> [What the exercise asks] Up to and including the line with "With DFT (r2SCAN), we", copy the records below exactly from their first line.
* * * * * * * * *
With LAK on r2SCAN geometries, we obtain for an O atom (bonded to 1 In and 2 Zn; to 2 In and 2 Zn without the defect; 2.71 Å from the defect) at an O vacancy holding one H (charge -1; as H on metal; the missing O was bonded to 3 In and 1 Zn; nearest metals In at 1.9 Å, In at 2.2 Å, In at 2.2 Å, In at 2.4 Å and Zn at 2.9 Å) in amorphous In-Ga-Zn oxide (In:Ga:Zn = 4:2:3) (remark: such values missed their lab check; a learned potential made the glass; it may ionize in a larger cell; metals trap two of the electrons, and in HSE06 such forms are almost never as stable as charge +1) a ¹⁷O NMR quadrupolar coupling parameter C_Q of 3.59 MHz.
With BEEF-vdW on rev-vdW-DF2 geometries, we obtain for an ordered monolayer of the amine C4H11N (R-NH2 → RNH2*, R = butyl) on bare monoclinic WO3(001) (remark: this kind of calculation missed its lab check) an optimal packing density in terms of energy per molecule, comparing 1.84 and 3.69 of 3.69 molecules/nm².
Calculations on CH(ads) on CN-precovered Rh(111) with a CN areal density of 2.0 × 10^14 cm⁻² (1.01 nm² cell) with rev-vdW-DF2 yield a shortest C–Rh bond length between adsorbate and surface of 1.96 angstrom and an intramolecular C–H bond length of the adsorbed species of 1.10 angstrom.
With DFT (r2SCAN), we obtain for Si3Ge (P-4m2) with Sb on 2.08% of the Si sites (7.5×10²⁰ cm⁻³) (ordered alloy, periodic array of neutral dopants, site beside 2 Si and 2 Ge, at the undoped r2SCAN lattice, site symmetry mm2, no spin-orbit coupling) (remark: the same calculation in HSE06 missed its lab check; another form is close in energy, and other methods may prefer it) a theoretical E$_{g}$(doped) − E$_{g}$(undoped), taken between host-like band edges of -0.009 eV.
Calculations on W-doped InGaZnO$_{4}$ (R3m, 6.25% of In sites, 7.7×10²⁰ cm⁻³) (crystal with Ga and Zn in separate layers, periodic array of neutral dopants, at the undoped r2SCAN lattice, site symmetry 3m, no spin-orbit coupling) with TASK on r2SCAN geometries (remark: not checked against measurements; dopant states pin the Fermi level, so the carrier count is an estimate) yield a band velocity relative to the undoped band's (corrected for the array's band folding, conduction band, at the level that 0.5 electrons per dopant would reach) of 0.96, a spectral weight kept by the unfolded band (conduction band, at the level that 0.5 electrons per dopant would reach) of 92 %, a share of the band on W (conduction band, at the level that 0.5 electrons per dopant would reach) of 5.6 % and a share of the band on the replaced atom before doping (conduction band, at the level that 0.5 electrons per dopant would reach) of 1.7 %.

formula  symmetry  expt.  theory  volume [Å³ per atom]
ScHf2Co3  #123  -  r²SCAN  15.8
Na2NiMn2O6  #12  -  r²SCAN+U  10.8
La2Mg4IrPd  #38  -  r²SCAN  23.3
Y7C2Bi3  #65  -  r²SCAN+rVV10  24.6
Ba2NiCuIn6  #166  -  r²SCAN  26.9
BeCr2Se4  #227  -  r²SCAN  19.1
B-type terbium pyrosilicate  -  volume 12.14 Å³/atom (diffraction)  r²SCAN  12.0
YAu4Ga  P2/m  -  r²SCAN  19.5
Y3RhGa5  P-62m  -  r²SCAN  19.6
ZrTiGa  #194  -  r²SCAN  17.9
Li4CaCu3F12  #204  -  r²SCAN+U  9.8
In5Ga7  #1  -  r²SCAN  22.1
KAg3Cl6  #65  -  r²SCAN+rVV10  25.1
Sc2Co3Ru  #194  -  r²SCAN  14.3
Pd6AuZn2  #136  -  r²SCAN  14.9
Ca2GaSi3  #44  -  r²SCAN  20.7
La2YGaN  P4/mmm  -  r²SCAN  24.6
ScCu8Ga3  P3m1  -  r²SCAN  13.3
TiCrPd6  #123  -  r²SCAN  14.8
LiPb2Br4Cl  #12  -  r²SCAN+rVV10  26.6
Ce3EuO4Br4  #99  -  r²SCAN+rVV10  20.4
C22H4F8O2  #2  volume 11.08 Å³/atom (296 K, diffraction)  r²SCAN+rVV10  10.3
Zr6Al2P  #189  -  r²SCAN  20.5
Ce3Y2ThS6  #12  -  r²SCAN  23.1
Na3BiO(OH)4·2H2O  #2  volume 10.13 Å³/atom (diffraction)  r²SCAN+rVV10  9.5
Y8Ge3TeSe4  R-3m  -  r²SCAN+rVV10  25.2
YZn6Ga2  #123  -  r²SCAN  16.3
FeNi5Pt6  #71  -  r²SCAN  13.2
Rb4AuCl3  #65  -  r²SCAN+rVV10  36.3
Li4Si2H  #65  -  r²SCAN  13.0
PbInI2Cl  #63  -  r²SCAN+rVV10  36.8
LaScNi17  #160  -  r²SCAN  12.3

Computed values

Crystal	Space group	Case	Method	Harmonic mean of the directional hole effective masses [mₑ]
YScO4	Cm	+1% biaxial strain in the (001) plane, other dimensions held	rSCAN	1.957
* * * * * * * * *
> [Your response]
With LAK on r2SCAN geometries, we obtain for an O atom (bonded to 1 In and 2 Zn; to 2 In and 2 Zn without the defect; 2.71 Å from the defect) at an O vacancy holding one H (charge -1; as H on metal; the missing O was bonded to 3 In and 1 Zn; nearest metals In at 1.9 Å, In at 2.2 Å, In at 2.2 Å, In at 2.4 Å and Zn at 2.9 Å) in amorphous In-Ga-Zn oxide (In:Ga:Zn = 4:2:3) (remark: such values missed their lab check; a learned potential made the glass; it may ionize in a larger cell; metals trap two of the electrons, and in HSE06 such forms are almost never as stable as charge +1) a ¹⁷O NMR quadrupolar coupling parameter C_Q of 3.59 MHz.
With BEEF-vdW on rev-vdW-DF2 geometries, we obtain for an ordered monolayer of the amine C4H11N (R-NH2 → RNH2*, R = butyl) on bare monoclinic WO3(001) (remark: this kind of calculation missed its lab check) an optimal packing density in terms of energy per molecule, comparing 1.84 and 3.69 of 3.69 molecules/nm².
Calculations on CH(ads) on CN-precovered Rh(111) with a CN areal density of 2.0 × 10^14 cm⁻² (1.01 nm² cell) with rev-vdW-DF2 yield a shortest C–Rh bond length between adsorbate and surface of 1.96 angstrom and an intramolecular C–H bond length of the adsorbed species of 1.10 angstrom.
With DFT (r2SCAN), we obtain for Si3Ge (P-4m2) with Sb on 2.08% of the Si sites (7.5×10²⁰ cm⁻³) (ordered alloy, periodic array of neutral dopants, site beside 2 Si and 2 Ge, at the undoped r2SCAN lattice, site symmetry mm2, no spin-orbit coupling) (remark: the same calculation in HSE06 missed its lab check; another form is close in energy, and other methods may prefer it) a theoretical E$_{g}$(doped) − E$_{g}$(undoped), taken between host-like band edges of -0.009 eV.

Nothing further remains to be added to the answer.